In an email interview with Religion News Service, Harris shared that, on Sundays during her childhood, her downstairs neighbor, Regina Shelton, often took Harris and her sister, Maya, to the 23rd Avenue Church of God in Oakland, Calif.
At the church, which had Pentecostal roots, Harris and her sister sang in the children’s choir.
“My earliest memories of the teachings of the Bible were of a loving God, a God who asked us to ‘speak up for those who cannot speak for themselves’ and to ‘defend the rights of the poor and needy,’” vice president-elect Harris wrote in her memoir, The Truths We Hold.
“This is where I learned that ‘faith’ is a verb; I believe we must live our faith and show faith in action,” she wrote.
Harris was also immersed in the faith tradition of her mother’s heritage. As a child, Harris took trips to India, where she visited Hindu temples with her relatives.
According to the New York Times, Gopalan “introduced her daughters to Hindu mythology ... and took them to a nearby Hindu temple where [Gopalan] occasionally sang.”
For Harris, the tradition apparently stuck. Years later during her 2010 race for California attorney general, “Harris called her aunt Sarala Gopalan in Chennai and asked her to break coconuts for good luck at a Hindu temple overlooking the beach at Besant Nagar where she used to walk with her grandfather,” the New York Times reported.
“The aunt lined up 108 coconuts — an auspicious number in Hinduism — to be smashed.”
Harris won the election. When she was sworn into the Senate in 2017, she did so using “a long-kept family Bible,” according to KPBS.
As an elected official, Harris has cited her faith as a motivator for pursuing social justice.
In her email interview with Religion News Service, Harris wrote that she traces her belief in the importance of public service back to learning the parable of the good Samaritan and other biblical teachings about looking out for our neighbors, “and understanding that our neighbors aren’t just those who live in our ZIP code, but include the stranger, too.”
“Over the course of my career, I’ve always tried to be an advocate for the voiceless and vulnerable, whether it was survivors of sexual assault or California homeowners defrauded by big banks. And some of the leaders I’ve always looked up to most, from Constance Baker Motley to Thurgood Marshall to Ella Baker, have understood that you often need a deep faith to see what can be unburdened by what has been,” Harris wrote.
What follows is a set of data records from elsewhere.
Calculated properties

compound & space group & case & functional & remark & result \\
\hline
La6Ge2AsTe3 & P-1 & - & LDA & - & electronic DOS in a window of about ±0.4 eV centered on the Fermi energy 0.282 states/eV per atom \\
Hf2TiGeO8 & Pmmm & neutral O vacancy (next to 1 Hf and 2 Ti), 36-atom cell & mBEEF & - & calculated largest energy gap near the Fermi level 2.509 eV; calculated E_gap (HOMO-LUMO) 0.000 eV \\
BiSbTe & Pnma & tin incorporated on the antimony sublattice (Sn_{Sb}), 1/8 substitution & HSE06 & - & substitution energy 0.57 eV \\
TaRhP & P31m & neutral phosphorus vacancy (V_{P}) (3-fold site), 27 atoms/cell & r²SCAN+SOC & - & electronic DOS in a window of about ±0.4 eV centered on the Fermi energy 0.618 states/eV per atom \\
CaMgP2TeSe5 & P1 & - & r²SCAN+D3(BJ) & doubtful & electron effective mass 0.67 m_0 \\
ZnMoF6 & C2/m & ultrathin sheet, layer number N = 1 & HSE06+SOC & - & maximum spin magnetic moment on a single atom 1.735 Bohr magnetons; maximum absolute m_orb over all atomic sites 0.126 Bohr magnetons \\
SrRhAs & P213 & (001) facet, d_slab = 6.5 Å & r2SCAN & - & average nearest-neighbor distance ⟨d_NN⟩ 2.524 Å; separation of the film's two opposite outermost atomic planes 4.976 Å; separation of the closest pair of atoms 2.332 Å \\
AgCuIn2Se2Te2 & C2 & neutral selenium interstitial (Se_{i}), 32 atoms/cell & HSE06 & - & calculated largest energy gap near the Fermi level 0.958 eV; calculated E_gap (HOMO-LUMO) 0.958 eV \\
Hf2Pt2AlSb & I-42d & - & r²SCAN+D3(BJ) & - & mean atomic volume 20.2 Å³/atom \\
PdSnS4 & P2/m & sheet, 1 layer & HSE06+BSE & - & binding energy E_b of the lowest-energy direct exciton 0.664 eV; optical gap (lowest bright exciton) 1.415 eV \\
Hf2CN & P4/nmm & (110) facet, d_slab = 4.6 Å & HSE06 & doubtful: it includes the strain energy of another functional's geometry & specific surface energy 1.86 J/m2 \\
MoCo2Al & Fm-3m & (110) facet, d_slab = 8.2 Å & HSE06 & doubtful: it includes the strain energy of another functional's geometry & specific surface energy 2.66 J/m2 \\
Rh7Pd & Fm-3m & - & r2SCAN & - & a-axis lattice constant 7.637 Å \\
Ti2TaB6 & P-31m & neutral tantalum vacancy (V_{Ta}), 54 atoms per supercell, pure elements as reference & PBEsol & - & defect formation energy 3.42 eV \\
LaCoGe2Si & Fmm2 & - & mBEEF & - & electronic DOS in a window of about ±0.4 eV centered on the Fermi energy 0.344 states/eV per atom \\
rutile vanadium dioxide & P42/mnm & rhodium incorporated on the vanadium sublattice (Rh_{V}), 1/8 substitution & HSE06 & doubtful: it includes the strain energy of another functional's geometry & substitution energy 5.21 eV \\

Harris added that, as vice president, she and president-elect Joe Biden “will not only partner with faith-based organizations and faith communities, we will safeguard them ... When Joe and I are in the White House, we will help protect these communities by providing increased security grants to religious communities, establishing a Faith Based Law Enforcement program in the Department of Justice, and strengthening prosecution of hate crimes.”
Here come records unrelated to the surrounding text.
First-principles data

InCo₂Cr (Fm3̄m), Ag incorporated on the In sublattice, 1 in 8 | DFT-PBEsol | density of states within about 0.4 eV of the Fermi energy 1.231 states/eV per atom | spin polarisation near the Fermi level 59.07 % | total spin magnetic moment of the cell 23.47 μB | highest spin moment of any atom 1.690 μB
AuZr₄C₂As (P6̄m2), Ta incorporated on the Zr sublattice (site 2 of 2), 1 in 16 | PET-OMAD-S (machine-learned potential) | energy of substitution 0.48 eV
AlRu₄TaTi₂ (R3m), neutral Ti-on-Al antisite defect, 32-atom cell, from the pure elements | DFT-PBEsol | energy of formation 0.57 eV
NbVW2O10 (C2) | hybrid DFT (HSE06) | magnetic moment per atom 0.14 Bohr magnetons per atom
YNiF5 (C2/c), (110) surface, 10.1 Å film | hybrid DFT (HSE06) (remark: not the ground state) | theoretical energy band gap 5.54 eV
VHf₂CN₂(112̄0) surface (P3m1), 4.7 Å film | DFT-PBEsol | E_vac − E_F 3.48 eV
Ga₆Y (P4/nbm) | mBEEF | density of states within about 0.4 eV of the Fermi energy 0.167 states/eV per atom
LuTeH(112̄0) surface (P6̄m2), 7.7 Å film | DFT (r2SCAN) | ionization potential (IP) 5.18 eV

On the campaign trail, Harris repeated this message. During her August campaign in Iowa, Harris addressed congregants at Sunday services at the Corinthian Baptist Church in Des Moines. In October, Harris spoke at a Sunday service at Triumph Church in Southfield, Mich.
From her podium inside the church, Harris’ message was projected outside for parishioners to see in a drive-in setting.
“We need to always feel the grace of God and to be at church,” Harris told the crowd. “Don’t we all especially need church right now?”
Editor's note: This article has been updated to correct the chapter of scripture referenced in the book of James.